A Queensland service provider seeks resellers for a new internet-based service that enables users to use telephones to receive calls and take orders from online shoppers.
Doreen Acworth, CEO of clickcalling, said the service allowed business or private users to advertise online without having a computer, internet connection or domain name.
“They place their advertisement, from a little block to a whole page [in size], and we connect the advertisement to the land line, mobile or IP phone at their physical business or home,” she said.
The business could take calls, make sales and take payment over the phone without having to be connected to the internet. “It works perfectly for an eBay-type sales environment as well as a retail or services business,” Acworth said.

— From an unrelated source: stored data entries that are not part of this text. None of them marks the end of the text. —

| Crystal | Space group | Case | Functional | Remark | Result |
|---|---|---|---|---|---|
| Ti2N(210) deposited on GaP(110) | - | - | ML-r²SCAN+rVV10 with HSE06 band edges | this method failed a lab check | Schottky barrier to the conduction band 1.19 eV |
| monoclinic Gd(SO4)Cl | Pm | - | ML-HSE06 | - | ion-clamped dielectric constant 2.91 |
| In0.1875Ga0.8125P0.5Sb0.5/Ge0.3125Si0.6875, strained to In0.125Al0.875As (110) | - | - | ML-HSE06 + spin-orbit coupling | this method failed a lab check | barrier height for holes going from the first layer to the second layer 0.24 eV |
| F-43m AlP(110) on R-3m KNdS2(10-14) | - | - | ML-r²SCAN+rVV10 with HSE06 band edges | 4f levels left out | barrier height for holes going from the film to the substrate 0.73 eV |
| monoclinic NaPr2OsO6 | P21/c | (1 0 -1) surface, from the bulk band edges | ML-HSE06 | 4f levels left out | ionization energy 5.42 eV |
| polar orthorhombic ZrO2(100)/La2SiO5(100) heterojunction | - | - | ML-r²SCAN+rVV10 with HSE06 band edges | - | barrier height for holes going from the film to the substrate -0.41 eV |
| KTaO3/Ba0.5Pb0.5Hf0.75Ge0.25O3, strained to Sr0.5Pb0.5Hf0.5Ti0.5O3 (001) | - | - | an ML model of a dielectric-dependent hybrid + spin-orbit coupling | this method failed a lab check | barrier height for holes going from the first layer to the second layer -0.64 eV |
| BaTe(100)/Bi2Al4O9(010) heterojunction, coincidence cell 2 | - | - | ML-r²SCAN+rVV10 with HSE06 band edges | - | barrier height for holes going from the film to the substrate 2.25 eV |
| monoclinic ordered ZnGeAs0.5P1.5 | C2 | point defect Ni_Zn | ML-r²SCAN with HSE06 band edges | further charges may be stable | charge-state transition level (0/-1) referenced to the VBM 0.84 eV |
| rhombohedral Ba2Pt3O8 | R-3m | - | ML-DD-RSH-CAM with spin-orbit coupling | - | predicted energy gap 3.27 eV |
| orthorhombic CoGe3 | Cmce | - | ML-r²SCAN | - | Drude plasma frequency calculated with r2SCAN 3.57 eV |
| monoclinic Ca8Ir3Pt3Au2 | Pm | - | ML-r²SCAN | - | plasma energy ħω_p 2.70 eV |
| orthorhombic zinc gallium oxide (ZnGa2O4) | Imma | - | ML-r²SCAN+U | without LO-TO splitting | highest phonon wavenumber at q = 0 (without LO–TO splitting) 715 cm^-1 |
| triclinic CuMn2(PO4)2 | P-1 | - | ML-r²SCAN+U | - | compression modulus 82 GPa |
| amorphous Si83Ta17 oxynitride with 11% N | - | - | ML-r²SCAN | a learned potential made the glass | predicted electronic band gap taking tail states into account 2.93 eV |
| tetragonal strontium trisulfide (SrS3) | P-421m | point defect Li_i | ML-r²SCAN with HSE06 band edges | further charges may be stable | charge-state transition level (+1/0) referenced to the VBM 2.09 eV |
| LaSbS3 | P21/m | (001) surface | ML-r²SCAN+rVV10 | - | ionization energy 5.63 eV |
| cubic YMg3HgTe5 | P213 | - | ML-r²SCAN+rVV10 | - | predicted energy gap 0.00 eV |
| monoclinic Ag2CdSiTeS3 | Cm | point defect N_S | an ML model of the study of a defect (r²SCAN, against HSE06's band edges) | further charges may be stable | E_form (mid-gap Fermi level, growth conditions favoring the defect) 2.49 eV |
| orthorhombic Ca2TiO4 | Pbam | point defect V_Ti | ML-r²SCAN with HSE06 band edges | further charges may be stable | charge-state transition level (0/-1) referenced to the VBM 1.28 eV |
| monoclinic CuRhS2 | P21/m | - | an ML model of an optimally tuned hybrid with spin-orbit coupling | - | predicted energy gap 1.45 eV |
| monoclinic K4Rb3Re2C6N15 | Cm | - | ML-r²SCAN | - | electronic dielectric permittivity εel (r2SCAN meta-GGA) 2.88 |
| CrB on diamond(001) | - | - | ML-r²SCAN with HSE06 band edges | this method failed a lab check | Schottky barrier to the conduction band 4.27 eV |
| F-43m ZnSe(110) on Fdd2 Sr3As4(010) | - | - | ML-r²SCAN+rVV10 with HSE06 band edges | - | barrier height for holes going from the film to the substrate -1.10 eV |
| Mo3Al2C(100) covered by Ru4Si3(001), coincidence cell 2 | - | - | ML-r²SCAN+rVV10 | this method failed a lab check | work of separation 4.35 J/m^2 |
| melt-quenched amorphous Al0.5Mg0.25Sc0.25O0.81N0.38 | - | - | ML-r²SCAN+rVV10 | a learned potential made the glass | Young's modulus 150 GPa |
| tetragonal Hf2Pd3Pt | P4mm | neutral point defect V_Pd, at the Pd-rich extreme | ML-r²SCAN | - | defect formation energy 2.02 eV |
| rhombohedral Cd2ScPaO6 | R3 | (0001) surface, from the bulk band edges | ML-r²SCAN | - | ionization energy 5.90 eV |
| bilayer of Mg2Tl2Se5 | - | - | ML-r²SCAN+rVV10 | this method failed a lab check | work of separation 0.284 J/m^2 |
| orthorhombic Y3HfNi4 | Cmc21 | - | ML-r²SCAN | - | plasma energy ħω_p 3.06 eV |
| tetragonal Mn2AgAl3 | P4/mmm | - | ML-r²SCAN | - | predicted energy gap 0.00 eV |
| Ru | P63/mmc | dilute Au solute | ML-r²SCAN | - | heat of solution with respect to the pure elemental solute 1.45 eV |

The service could also prove useful in social services. For example, the product could be deployed in public booths or kiosks, containing a screen, speaker or video, and allow children – such as runaways – without any money for a call to anonymously contact their parents to reassure them they were safe, Acworth said.
“Once the password is accepted the call is placed to the registered telephone of the parent or guardian. The number is invisible and the caller ID is not retained,” she said.
Clickcalling was canvassing the idea with various child support agencies, Acworth added.
“Travellers overseas won't need to carry a phone or pay hotel surcharges on calls, just access the internet from airport, library or hotel to make a call from their link on clickcalling,” she said. “No purchases or black boxes [are required].”
The 'clickcalling' service was basically an interactive website. However, clickcalling was using its own patented communications unifying technology to provide the service, Acworth added.
She said her company Nascomms had tried fruitlessly to interest certain IT “monopoly groups” in the technology.
However, Nascomms had become aware there were many small Australian businesses with a telephone number but no internet presence, she said.
“These businesses, many of which are family-run, are therefore not able to access the quoted 6.5 percent income generated from online shopping,” Acworth said. “This is expected to increase to 16 percent in three years, according to Francesca Saccaro from NSW's Department of Education and Training.”
Many websites focused on internet marketing but none targeted the issues of businesses that operated from a small or home office with no internet connection, she maintained.
clickcalling had gone live this month and already attracted inquiries from potential franchisers and resellers, Acworth said.
“The first of these, at the paperwork stage, is a South African company in Johannesburg that will act as an agent or channel partner through its established customer base, and a software group in the US who will provide communication software custom-branded for advertisers,” Acworth said.